- **Work order**
Pull each line holding "states" out of the entries below.
═══ Records provided
Computed values

Formula; Symmetry; System; Functional; Calculated energy gap [eV]
Ag6LaSr2; P6/mmm; (10-10) facet, 7.1-Å-thick slab; GGA-PBEsol; 0.00
zinc-blende SnC; -; -; HISS; 2.08
rock-salt MgS; Fm-3m; -; GW (G0W0@PBE); 4.16
Mo2TiS6; Cm; 2D sheet, 1 monolayer; HSE06+D3(BJ); 0.61
Rb2NiCl5; I4mm; -; HSE06 hybrid DFT; 1.75
Ni2PdZr2; -; film with its surfaces parallel to the (100) planes, around 10 Å in thickness, indices relative to the ordered structure's axes, outermost Ni exchanged for Au; GGA-PBEsol; 0.00
SrYCuS3; P21/m; -; HISS; 2.07
CdMg2HgTe4; Cm; -; HSEsol; 1.29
Calculated properties

crystal  space group  theory  remark  formation energy per atom [eV per atom]  observed
rhombohedral Be4HgSSe4  R3m, No. 160  HSE06  -  -0.75  -
triclinic In2Cd3ZnP2N8  P1, No. 1  r2SCAN  -  -0.26  -
cubic SnSe2 (tin diselenide)  Fd-3m, No. 227  rVV10  -  -0.29  SnSe2 (P-3m1): formation enthalpy -125 kJ/mol (298 K)
AlB2-type TiB2  P6/mmm  MS2  doubtful: it includes the strain energy of another functional's geometry  -1.06  formation enthalpy -304.2 kJ/mol (298 K, nitrogen equilibrium measurements)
Crystal; Space group; Case; Theory; Remark; Result; experiment
Cu3AsS4; Pmn21; Sn-for-Cu substitution (SnCu) (site 2 of 2), 1 in 12; r²SCAN; doubtful: it includes the strain energy of another functional's geometry; ΔE_sub 1.27 eV; -
strontium metatantalate; C2/m; (010) surface, 3.9 Å film; HSE; -; calculated VBM–CBM gap 4.99 eV; bulk SrTa2O6 (orthorhombic, Pnma): band gap 4.4 eV
langasite Ba3Fe3Si2TaO14; -; -; r²SCAN; not the ground state; "cell length a 8.581 Å; c lattice constant 5.238 Å"; a = 8.523, c = 5.235 Å (295 K, X-ray powder diffraction)
Nb4NiInC2; P-6m2; neutral Nb self-interstitial (Nb_{i}), 32-atom cell; GGA-PBEsol; -; density of states within about 0.4 eV of the Fermi energy 0.536 states/eV per atom; -
Zr3Pd4P2As2; I-42m; -; HSE; -; atomic volume 19.4 Å3/atom; -
CuCd2GaS4; Cm; -; r²SCAN; -; "cell length a 14.67 Å; b 3.924 Å; c lattice constant 6.799 Å"; -
Ba2Pt3; Cmce; -; r2SCAN+D3(BJ); -; density of states within about 0.2 eV of the Fermi energy 0.288 states/eV per atom; -
BiSb2GaSe6; -; 2D sheet; SOGGA; -; ionization potential (IP) 5.21 eV; -
Pd7Cu; Fm-3m; -; HSE03; -; density of states within about 0.4 eV of the Fermi energy 1.034 states/eV per atom; -
PtAgCu2; I4/mmm; -; r²SCAN; -; formation energy per atom -0.06 eV per atom; -
dimagnesium silicate; P-3m1; Cu-for-Mg substitution (CuMg) (site 2 of 2), 1 in 12; r²SCAN; -; "total magnetic moment per cell 1 μ_B; maximum site-projected spin moment 0.681 μ_B"; -
half-Heusler ScNiSb; -; (110) surface, 8.5 Å film; LDA; -; electron affinity 3.68 eV; -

HSE06+BSE gives PbMgAsO4F (C2/c) a binding energy of the first direct exciton of 0.732 eV and a refractive index at λ = 589 nm from the Bethe–Salpeter equation of 2.068.
LDA gives Sr3PdCu (P21/m) (remark: doubtful: it includes the strain energy of another functional's geometry) an E_f of -0.22 eV atom⁻¹.
DD-r2SCANH predicts that CsH4AlO2F4 (C2/c) has a calculated maximum gap around the Fermi energy of 12.12 eV and a calculated energy gap between occupied and unoccupied states of 12.12 eV.
HSE predicts that the (010) surface of Sc3NiCu2 (Cmmm) (20.2 Å film) has a density of states within about 0.2 eV of the Fermi energy of 0.571 states/eV per atom.
r²SCAN predicts that V_Se (q = 0) (next to 1 As) in a sheet of AsSe2 (periodic cell with 30 atoms) has a distance between the outermost atomic planes of 3.413 Å and a maximum host-atom displacement of 0.633 Å.
r2SCAN+D3(BJ)-ATM predicts that Lu2Cu2In (100) (P4/mbm) (film 10.9 angstroms in thickness) has a WF of 3.36 eV.
OFR2 gives TaCoAl2 (P4/mmm) (remark: doubtful: it includes the strain energy of another functional's geometry) an E_f of -0.44 eV atom⁻¹.
r²SCAN gives MgCu2SiS2Se2 (110) (Fmm2) (film 5.5 angstroms in thickness) an E_vac − E_VBM of 5.97 eV.
GGA-PBEsol predicts that the (110) facet of plutonium diantimonide (PuSb2) (Cmce) (film 6.5 angstroms in thickness) has a WF of 3.97 eV.
r²SCAN predicts that Mg_Cu (q = 0) in MgH6Cu3O6Cl2 (P-3m1) (36-atom host supercell, chemical potentials taken from the elemental phases) has a defect formation enthalpy ΔHf of -4.46 eV.
GGA-PBEsol gives Pd8Zn2Sb (110) (C2/m) (film 7.7 angstroms in thickness) a WF of 4.62 eV.
LDA predicts that TiMoC (R3m) has a density of states within about 0.4 eV of the Fermi energy of 0.749 states/eV per atom.
vdW-DF3-opt1 gives bcc vanadium a density of states within about 0.4 eV of the Fermi energy of 1.644 states/eV per atom.
LDA gives CsZnBr3 (C2/m) (remark: doubtful: it relaxed to a cell whose proportions differ from the given one's by over 8%) an electron band mass of 0.31 mₑ.
HSE predicts that Pt12HfIn7 (P-6m2) (near configuration) (remark: doubtful: it includes the strain energy of another functional's geometry) has a defect pairing energy (negative when pairing is favourable) of -0.164 eV.
rVV10 gives a two-dimensional (2D) nanosheet of WMoSeTe3 (Pmn21) (1 layer thick) a harmonic mean of the directional hole effective masses of 0.593 mₑ.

Calculated properties

With revPBE, we obtain for CuFOPb (space group P4/nmm, no. 129) a volume per atom of 15 Å3/atom.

Simulation summary

[HISS] C3S8 (space group P-1), at 1.5 GPa: computed energy band gap = 2.4 eV
[r2SCAN] NbTa5Mo6 (space group Immm), at 9 GPa: computed energy band gap = 0.0 eV
[WC] Pb4GeSi7 (space group P3m1): computed energy band gap = 0.0 eV
[r2SCAN+rVV10] NiPd5In4 (space group C2/m), on the lattice of NiAu5In4: computed energy band gap = 0.0 eV
[HISS] zinc monoselenide (space group P6_3mc), uniaxially strained by -2.4% along [11-20], zero transverse strain: computed energy band gap = 3.0 eV; vs observed: unstrained ZnSe (F-43m): band gap = 2.7 eV (bulk)
[SCAN] B1 cadmium(II) telluride, +1.5% (110) biaxial strain, out-of-plane dimension fixed: computed energy band gap = 0.0 eV; vs observed: unstrained CdTe (F-43m): band gap = 1.45 eV (298 K)
[r2SCAN] K4Pt2Te3Se (space group Cm), (100) biaxial strain, ε = -0.8%: computed energy band gap = 1.0 eV
[r2SCANh] Sr2CuGaO3S (space group P4/nmm), +5.4% shear strain between [001] and [110]: computed energy band gap = 1.9 eV; vs observed: unstrained Sr2CuGaO3S (P4/nmm): band gap = 2.43 eV (powder, diffuse reflectance)
[HSE06] LiBaYICl5 (space group P1): computed energy band gap = 5.2 eV
[HSE06] Sc4H11F (space group Cm): computed energy band gap = 0.0 eV
[HSE12s] Ag3Ga2 (space group C2/m): computed energy band gap = 0.0 eV
[HSE06+D3(BJ)] lutetium sesquisulfide (space group R-3m): computed energy band gap = 3.0 eV; vs observed: Lu2S3 (R-3c): band gap = 3.44 eV (295 K, optical absorption edge)
[optB86b-vdW] InMnVH6 (space group P312): computed energy band gap = 0.0 eV
[EV93] Pd4Te3SeBr8 (space group Cm), using the Pd4Te3SeI8 cell parameters: computed energy band gap = 0.9 eV
[optB88-vdW] Zn3AsCl3 (space group Pm): computed energy band gap = 1.0 eV
[HSE06] LaTiO3 (space group P63/mmc): computed energy band gap = 0.0 eV; vs observed: LaTiO3 (phase not stated): band gap = 0.2 eV (antiferromagnetic insulating state, below 125 K)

First-principles data

rev-vdW-DF2 gives W<sub>2</sub>MoVTe<sub>8</sub> (P3m1) (+0.75% biaxial strain in the (0001) plane) a mean atomic volume of 25.6 Å3/atom.
DFT-PBEsol predicts that RbAlS2 (C2/c) has a mean atomic volume of 27.6 Å3/atom.
PET-MAD-S 1.6+D3(BJ) (machine-learned potential) predicts that CsKTl<sub>2</sub>Se<sub>4</sub> (I422) (I422 order with 33% unlike pairs) has a mean atomic volume of 31.3 Å3/atom.
SevenNet-0 (machine-learned potential) predicts that RbYO<sub>2</sub> (R-3m) has a mean atomic volume of 17.6 Å3/atom.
{"formula": "Pt2AgGa", "sg": "P4/mmm", "case": "Al substituting for Ga, 1 in 8", "xc": "SOGGA", "remark": "doubtful: it includes the strain energy of another functional's geometry", "energy of substitution [eV]": -0.90}
{"formula": "kesterite copper zinc germanium sulfide", "sg": "I-4", "case": "Be_Zn, substitution level 1/4", "xc": "PET-MAD-S 1.6 (machine-learned potential)", "energy of substitution [eV]": -0.38}
{"formula": "LiLa2FeO6", "sg": "R-3", "case": "In_Li, substitution level 1/4", "xc": "r2SCAN", "remark": "not the ground state", "energy of substitution [eV]": 1.15}
{"formula": "Sc3RuAl3Sn2", "sg": "P-62m", "case": "Lu_Sc, substitution level 1/9", "xc": "r2SCAN+SOC", "remark": "doubtful: it includes the strain energy of another functional's geometry", "energy of substitution [eV]": -0.01}
{"formula": "bismuth oxytelluride", "sg": "I4/mmm", "case": "Pt_Bi, substitution level 1/10", "xc": "r2SCAN", "energy of substitution [eV]": 1.00}
{"formula": "W2Ru5Co", "sg": "Amm2", "case": "Ta substituting for W (site 1 of 2), 1 in 8", "xc": "HSE06", "remark": "doubtful: it includes the strain energy of another functional's geometry", "energy of substitution [eV]": -0.56}
{"formula": "MgCd3Se2Te2", "sg": "P3m1", "case": "Cl substituting for Se (site 1 of 4), 1 in 12", "xc": "r2SCAN", "remark": "doubtful", "energy of substitution [eV]": 0.69}
{"formula": "TiSnPt2Se8", "sg": "P-1", "case": "Nb_Pt, substitution level 1/4", "xc": "PET-OMAD-S (machine-learned potential)", "remark": "doubtful: it includes the strain energy of another functional's geometry", "energy of substitution [eV]": -0.43}
{"formula": "Sc2V2O7", "sg": "C2/m", "case": "Mn_Sc, substitution level 1/6", "xc": "r2SCAN", "energy of substitution [eV]": 4.35}
{"formula": "A15 Nb3In", "case": "Hf_In, substitution level 1/8", "xc": "mBEEF", "remark": "doubtful: it includes the strain energy of another functional's geometry", "energy of substitution [eV]": -0.17}
{"formula": "C40 CrSi2", "sg": "P6222", "case": "Mo substituting for Si, 1 in 18", "xc": "PBEsol", "energy of substitution [eV]": 2.86}
{"formula": "SrMg2Rh2", "sg": "I4/mmm", "case": "Li_Mg, substitution level 1/10", "xc": "r2SCAN+rVV10", "energy of substitution [eV]": 1.02}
Calculated properties

Within HSE06, wurtzite beryllium telluride (P63mc) ((11-20)-plane biaxial strain: -0.75%) is found to have a volume of 22 Å³ per atom. In4NP3 (R3m) ((0001)-plane biaxial strain: +2%) was studied in PET-OMAD-S (machine-learned potential), where its volume equals 23 Å³ per atom. CsKNaAu3Bi2 (R3m) was studied in PBEsol, where its volume equals 30 Å³ per atom. As measured, BAs (F-43m) at ambient pressure has a volume of 13.63 Å³/atom (diffraction). wurtzite BAs (P63mc) (at 8 GPa) was studied in GFN1-xTB (tight binding), where its volume equals 12 Å³ per atom. As measured, Ga2Se3 (Cc) has a volume of 24.56 Å³/atom (diffraction). Within r2SCAN, gallium(III) selenide (Ga2Se3) (R-3c) is found to have a volume of 22 Å³ per atom. CoNi3Mn4 (Im-3m) was studied in PET-OMat-S (machine-learned potential), where its volume equals 12 Å³ per atom. Within PET-OMat-S (machine-learned potential), Nb2W (I4/mmm) is found to have a volume of 18 Å³ per atom. Within PBEsol, CsRbK2I4 (P2/m) (at 4 gigapascals) is found to have a volume of 38 Å³ per atom. Within PBEsol, Li2CdGeSe2Te2 (C2) is found to have a volume of 27 Å³ per atom. Within AM05, PbMg4SeTe4 (I4/mmm) (at 4 gigapascals) is found to have a volume of 25 Å³ per atom. TiMoN (Imma) was studied in WC, where its volume equals 12 Å³ per atom. Ag3Au (P63/mmc) was studied in EAM (force field), where its volume equals 17 Å³ per atom.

Calculated properties

- DyMnSb2 (space group P4/nmm, no. 129): PET-OMat-S (machine-learned potential) volume 23.7 Å³/atom
- TiNbMoCu (space group Pmmm, no. 47), +1.5% biaxial strain parallel to (001): PBEsol volume 15.4 Å³/atom
- Ba3SSe2 (space group P-3m1, no. 164), -1% biaxial strain parallel to (11-20): MACE-MPA-0 (machine-learned potential) volume 35.5 Å³/atom
- MgCdCo2Ni2In2 (space group P-4m2, no. 115), at 2 gigapascals: r²SCAN (remark: doubtful) volume 14.7 Å³/atom
- NaGeO (space group I4/mmm, no. 139): PBEsol volume 16.2 Å³/atom
- Cu6Si (space group R-3m, no. 166): r²SCAN volume 11.6 Å³/atom
- C14H4Br10 (space group P-1, no. 2), at 2 gigapascals: rVV10 volume 15.7 Å³/atom [measured: C14H4Br10 (P-1) at ambient pressure: volume 17.65 Å³/atom (273 K, diffraction)]
- Nb2WSi3C6 (space group P3m1, no. 156): PET-OMAD-S (machine-learned potential) volume 11.9 Å³/atom
- Ti4InN2S (space group P-6m2, no. 187), +1.2% biaxial strain parallel to (11-20): r²SCAN volume 13.5 Å³/atom
- CoFeAl (space group I4mm, no. 107): PBEsol volume 11.4 Å³/atom
- TaPd2Au (space group I4/mmm, no. 139): LDA volume 15.2 Å³/atom
- V6MnRu (space group P4/mmm, no. 123): SevenNet-0 (machine-learned potential) volume 13.0 Å³/atom
- HfZrMo2Si2 (space group Pmn2_1, no. 31): r2SCAN+SOC volume 16.6 Å³/atom
- SnZn5Te6 (space group P3m1, no. 156): SevenNet-l3i5 (machine-learned potential) volume 31.6 Å³/atom
- BaCuAg2In (space group I4mm), -1.5% uniaxial strain along [001]: PBEsol volume 23.4 Å³/atom
- TaTiNbMo3 (space group P2/m, no. 10): PET-MAD-S 1.6 (machine-learned potential) volume 16.6 Å³/atom
- Fe2AuNi4 (space group Imm2, no. 44): r²SCAN volume 12.0 Å³/atom
- YSc2In2N5 (space group Imm2, no. 44): MACE-MPA-0 (machine-learned potential) volume 12.8 Å³/atom
- CrNi4 (space group I4/m): MEAM (force field) volume 11.1 Å³/atom
- Cs2SH2Br4 (space group I4/mmm, no. 139): PET-MAD-S 1.6 (machine-learned potential) volume 32.7 Å³/atom
- WV3O8 (space group Cmmm): r²SCAN volume 10.3 Å³/atom
- Pt4In3Tl (space group Fmmm, no. 69): r²SCAN volume 18.1 Å³/atom
- AuMnZrS4 (space group Imma, no. 74): r²SCAN volume 20.6 Å³/atom
- Ag8CuSn3 (space group P3m1, no. 156), at 1 gigapascals: rVV10 volume 20.0 Å³/atom
- ZrVCu2Ge4 (space group P4mm, no. 99): SOGGA volume 14.7 Å³/atom
- MgZr2Mo (space group P4/mmm, no. 123): r²SCAN volume 20.6 Å³/atom
- NiRu7 (space group P-6m2, no. 187), -0.5% biaxial strain parallel to (10-10): PBEsol volume 12.9 Å³/atom
- ScRe5 (space group C2/m, no. 12): r²SCAN volume 15.3 Å³/atom
- GaBN2 (space group P3m1), +2% biaxial strain in the (0001) plane: LDA volume 8.7 Å³/atom
- Sc4Sb3Se (space group Cmmm, no. 65): vdW-DF3-opt2 volume 23.7 Å³/atom
- Nb5C4N (space group R-3m, no. 166): HSE06 volume 10.9 Å³/atom
- Ta2Co (space group I4/mcm, no. 140): SevenNet-0 (machine-learned potential) volume 15.6 Å³/atom [measured: volume 15.49 Å³/atom (diffraction)]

Cl-decorated O vacancy near the interface of amorphous SiO2 on amorphous InGaZnO4 (interface model 2), 0.5 Å into the amorphous InGaZnO4 from interface 2 by HSE06 hybrid DFT (remark: one site in one model; the defect moves or rebonds away from this site; a lower structure may be missing; includes a wider rearrangement of the stack; not checked against measurements) → chlorine binding energy (positive when bound, relative to the free atom) for EF at the top of the valence band of amorphous InGaZnO4 0.50 eV, Eb(Cl) at EF = midgap of a-InGaZnO4 (vs. free Cl atom, Eb > 0 means bound) 1.81 eV, binding energy with respect to atomic Cl (positive = exothermic binding) at EF = EC of amorphous InGaZnO4 3.12 eV
first transition state in the aqueous cleavage of the Si-O bond of Si(CH(CH3)2)(OH)2-OSiH3 (a cluster model of a low-k film or a silane's monolayer) by HF2⁻, 3 further explicit waters, etchant at 1 mol/L, associative path; at this point: Si-F forms by B3LYP-D4/C-PCM → r(Si–O_leaving) 1.687 Å, imaginary frequency magnitude 142 1/cm, length of the forming Si–F bond 2.200 Å, bond angle between the attacking and departing groups 170 °
a-InGaZnO (In:Ga:Zn = 2:3:1), Ga atom (with a share of the trapped electrons; neighbours O at 1.95, 1.98 and 2.02 Å; nearest metal In at 2.84 Å; 4.28 Å from the defect) at an O vacancy holding one H (charge -1; as H on metal; the missing O was bonded to 1 In and 2 Ga; nearest metals Ga at 1.6 Å, Ga at 2.2 Å, In at 2.5 Å, Ga at 2.7 Å and Ga at 3.5 Å) by r2SCAN meta-GGA (remark: a learned potential made the glass; it may ionize in a larger cell; metals trap two of the electrons, and in HSE06 such forms are almost never as stable as charge +1) → defect-induced increase in the s-electron population of the atom's sphere 0.17
(Zn, Sn)-codoped w-AlN with Zn on 12.5% and Sn on 12.5% of cation sites, stress-free, one quasi-random Al36Zn6Sn6N48 cell, single domain by r²SCAN+rVV10 (remark: not checked against measurements) → piezoelectric stress constant e33 1.46 C/m², piezoelectric stress constant e31 -0.62 C/m², piezoelectric stress constant e15 -0.37 C/m², e31,f -1.07 C/m²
Calculated properties

SiWO₄ (Cmmm, orthorhombic) was studied in PET-MAD-S 1.6 (machine-learned potential), where its volume equals 9.3 Å³/atom.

Simulation summary

crystal & symmetry & method & remark & result \\
\hline
orthorhombic K$_2$SeS$_2$ & Cmc2$_1$, No. 36 & HSE06 hybrid DFT & - & theoretical E$_g$ (direct) 2.01 eV \\
tetragonal HfPbBa$_2$O$_6$ & P4/mbm, No. 127 & HSE06 hybrid DFT & - & theoretical E$_g$ (direct) 1.96 eV; theoretical density 8.39 g/cm³; E$_{hull}$ (compound itself excluded from the hull) 2 meV per atom \\
rhombohedral LiInO$_2$ (lithium indate) & R$\bar{3}$m, No. 166 & r2SCAN+U & - & theoretical E$_g$ (direct) 3.19 eV \\
RbSnICl2 & Pnma & HSE06 hybrid DFT & - & theoretical E$_g$ (direct) 1.50 eV \\
Pb3Al2O5Cl2 & I213 & HSE06 hybrid DFT & - & theoretical E$_g$ (direct) 3.95 eV; theoretical electronic band gap E$_g$ with SOC included 3.33 eV \\
tetragonal ScLiS$_2$ & P4/mmm, No. 123 & HSE06 hybrid DFT & - & theoretical E$_g$ (direct) 0.93 eV \\
tetragonal TmAgTe2 & - & HSE06 hybrid DFT & 4f levels left out & theoretical E$_g$ (direct) 1.43 eV \\
tetragonal NbAuBa$_2$O$_6$ & I4/m, No. 87 & HSE06 hybrid DFT & - & theoretical E$_g$ (direct) 2.42 eV; theoretical density 7.48 g/cm³; E$_{hull}$ (compound itself excluded from the hull) 87 meV per atom \\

Formula; Space group; Case; Method; Result
aluminum (Al); -; (110) facet, 9.9 Å thick layer; DFT-PBEsol; DOS near EF (about ±0.2 eV) 0.514 states/eV per atom
MoSSe; P63mc; Bi substitutional on S (BiS), substituted fraction x = 1/8; LAK; "total spin magnetic moment of the cell 1 μB; maximum local spin moment 0.286 μB"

Simulation summary

(010)-oriented monoclinic Y$_6$P$_5$As surface [C2/m], thickness t = 17.9 Å | r²SCAN+SOC (remark: doubtful: it includes the strain energy of another functional's geometry) | surface formation energy: 1.6 J m⁻²
(110)-oriented monoclinic Mn$_2$Zn$_5$ surface [C2/c], thickness t = 8.6 Å | PBEsol (remark: not the ground state) | surface formation energy: 1.5 J m⁻²
(110)-oriented tetragonal RuIr$_5$ surface [P4/mmm], thickness t = 5.7 Å | LDA (remark: doubtful: it includes the strain energy of another functional's geometry) | surface formation energy: 3.9 J m⁻²
(10-10)-oriented hexagonal Zr$_3$NiCu$_2$Al$_3$ surface [P-62m], thickness t = 5.6 Å | r2SCAN | surface formation energy: 2.2 J m⁻²
TlHfSe2Cl [P21/m], (100) surface, 8.2 Å film | PBEsol | surface formation energy: 0.1 J m⁻²
(0001)-oriented rhombohedral YLuO$_3$ surface [R-3], thickness t = 9.9 Å | HSE06 | surface formation energy: 1.5 J m⁻²
(110)-oriented tetragonal SnTe$_3$ surface [P4/nmm], thickness t = 9.3 Å | MS-PBEl (remark: doubtful: it includes the strain energy of another functional's geometry) | surface formation energy: 0.1 J m⁻²
(001)-oriented cubic AuBiTe surface [P2$_1$3], thickness t = 13.8 Å | r²SCAN+D3(BJ)-ATM+SOC (remark: doubtful: it includes the strain energy of another functional's geometry) | surface formation energy: 0.4 J m⁻²
(110)-oriented monoclinic Zr$_3$Ni$_2$Si$_4$ surface [C2/m], thickness t = 10.8 Å | r²SCAN+rVV10 | surface formation energy: 2.2 J m⁻²
(010)-oriented monoclinic Na$_6$MgSn$_2$ surface [C2/m], thickness t = 10.9 Å | SOGGA (remark: doubtful: it includes the strain energy of another functional's geometry) | surface formation energy: 0.4 J m⁻²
══════
- **Your solution**
Nb4NiInC2; P-6m2; neutral Nb self-interstitial (Nb_{i}), 32-atom cell; GGA-PBEsol; -; density of states within about 0.4 eV of the Fermi energy 0.536 states/eV per atom; -
Ba2Pt3; Cmce; -; r2SCAN+D3(BJ); -; density of states within about 0.2 eV of the Fermi energy 0.288 states/eV per atom; -
Pd7Cu; Fm-3m; -; HSE03; -; density of states within about 0.4 eV of the Fermi energy 1.034 states/eV per atom; -
DD-r2SCANH predicts that CsH4AlO2F4 (C2/c) has a calculated maximum gap around the Fermi energy of 12.12 eV and a calculated energy gap between occupied and unoccupied states of 12.12 eV.
HSE predicts that the (010) surface of Sc3NiCu2 (Cmmm) (20.2 Å film) has a density of states within about 0.2 eV of the Fermi energy of 0.571 states/eV per atom.
LDA predicts that TiMoC (R3m) has a density of states within about 0.4 eV of the Fermi energy of 0.749 states/eV per atom.
vdW-DF3-opt1 gives bcc vanadium a density of states within about 0.4 eV of the Fermi energy of 1.644 states/eV per atom.
aluminum (Al); -; (110) facet, 9.9 Å thick layer; DFT-PBEsol; DOS near EF (about ±0.2 eV) 0.514 states/eV per atom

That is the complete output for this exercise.